---
title: Data Extraction OCR
emoji: 🐠
colorFrom: blue
colorTo: green
sdk: streamlit
sdk_version: 1.38.0
app_file: app.py
pinned: false
short_description: Data Extraction from image using ocr
---

Check out the configuration reference at https://huggingface.co/docs/hub/spaces-config-reference

# OCR Text Extraction Tool  

This is a simple OCR (Optical Character Recognition) tool implemented using Streamlit.

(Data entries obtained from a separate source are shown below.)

First-principles data

DFT-r2SCAN gives HfMoSb4 in Cm, #8 an absolute value of the nuclear quadrupole coupling constant of molybdenum of 4.27 MHz and a highest Mo NQR frequency of 1.21 MHz.
r²SCAN+U predicts that AcCr3(BO3)4 in R32, #155 has a m* of holes parallel to the (001) plane of 7.4 m0 and a mh* (∥ c) of 6.9 m0.
DFT-r2SCAN gives LiSrAlF6 (LiSAF) an elastic tensor component C11 of 106 GPa, an elastic tensor component C12 of 40.6 GPa, an elastic tensor component C13 of 48.9 GPa, an elastic tensor component C33 of 105 GPa, an elastic tensor component C44 of 45.8 GPa and an elastic tensor component C15 of 20.8 GPa.
DFT-r2SCAN gives PbWO3(SeO3) in P-1, #2 an effective mass of electrons at an angle of 12° to the crystallographic b axis of 0.83 m0 and an electron m* at 12° relative to the a axis of 1.1 m0.
r²SCAN+U predicts that CoPtO4 in P2_1/c, #14 has a ⟨V_Bader⟩(Co) of 7.1 Å3, a ⟨V_Bader⟩(Pt) of 11.5 Å3 and a ⟨V_Bader⟩(O) of 10.0 Å3.
DFT-r2SCAN gives CuNiS2 in I-42d a L* (CIELAB colour) of 83, a CIE a* of -2, a CIE 1976 b* coordinate of 38 and a chroma in the CIE L*a*b* colour space of 38.
r²SCAN+rVV10 gives In(NH3)(NH2)F2 in P2_1/c, #14 an electron band mass of 0.45 m0.
DFT-r2SCAN predicts that BaMgGa3 in Cmcm, #63 has a λ at the reflectance dip of 560 nm and a R at the reflectance dip of 48 %.
DFT-r2SCAN predicts that Sr3In3Al in C2/m, #12 has a number of electrons in occupied 5s states per In atom of 1.4, a normalized first moment of the occupied In 5s projected density of states about EF of -5.29 eV, a number of electrons in occupied 5p states per In atom of 2.7, a normalized first moment of the occupied In 5p projected density of states about EF of -1.54 eV, a number of electrons in occupied 3p states per Al atom of 2.5 and a normalized first moment of the occupied Al 3p projected density of states about EF of -2.34 eV.
DFT-r2SCAN gives ZnMnCr4Se8 in F-43m, #216 a magnetic ordering (Curie) temperature of 157 K, a magnetic ordering temperature in the mean-field approximation of 259 K, an asymptotic Curie temperature of 230 K, a magnon band width of 69 meV, a spin wave stiffness parameter Dsw of 49 meV Å² and an exchange stiffness constant Aex of 1.1 pJ/m.
r²SCAN + spin-orbit coupling gives YAgF4 in Cmmm, #65 a spin splitting of the valence band of 0.00 meV, a spin-splitting parameter α of the valence band of 0.00 eV Å, an energy separation of the spin-split conduction bands of 0.00 meV and a SOC-induced spin-splitting parameter α (conduction band) of 0.00 eV Å.
DFT-r2SCAN gives Na2ZnAlF7 in Imma an absolute value of the nuclear quadrupole coupling constant of aluminum of 2.04 MHz and a highest Al NQR frequency of 0.604 MHz.
DFT-r2SCAN predicts that Cr2RhC in R3m, #160 has a Cr-3d N(EF) per eV per Cr atom of 1.11, a Rh-4d N(EF) per eV per Rh atom of 0.77 and a C-2p N(EF) per eV per C atom of 0.14.
DFT-r2SCAN predicts that Zr3Mn3Ge2Si in P-62m, #189 has a ⟨V_Bader⟩(Zr) of 14.9 Å3, a ⟨V_Bader⟩(Mn) of 14.2 Å3, a ⟨V_Bader⟩(Ge) of 22.3 Å3 and a ⟨V_Bader⟩(Si) of 19.0 Å3.
DFT-r2SCAN predicts that Ag2MgSiS4 in I-4, #82 has a bulk/shear modulus ratio of 3.73, a vl of 4.74 km s⁻¹, a transverse elastic wave velocity vt of 2.11 km s⁻¹, a mean sound velocity vm of 2.38 km s⁻¹, a θD of 254 K and a minimum lattice thermal conductivity of 0.64 W/m·K.
r²SCAN + spin-orbit coupling gives MgSbO2Br in P2_1/m, #11 a r2SCAN Eg w/ SOC of 3.15 eV.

It allows users to upload an image and extract text from it using Tesseract OCR. Additionally, users can search for specific keywords within the extracted text.  

## How to Use  
1. Upload an image file (JPG, JPEG, PNG).  
2. The extracted text will be displayed.  
3. Enter a keyword to search within the extracted text.  

## Prerequisites  
- Streamlit  
- OpenCV  
- Tesseract OCR  

## Deployment  
This application is deployed on Hugging Face Spaces.

## Notes
:-In the assignment we are using OCR so it can not Extract HANDWRITTEN DATA PROPERLY FROM THE IMAGE SO FOR EXTRACTING HANDWRITTEN DATA WE CAN USE ICR(INTELLIGENT CHARACTER RECOGNITION) WHICH CAN GIVE ACCURACY LIKE 98-100%.
:-The application uses the TrOCR large model, which provides good results for mixed Hindi and English text.
:-This is a prototype and may require further optimization for production use.
:-The OCR model is loaded using Streamlit's caching to improve performance.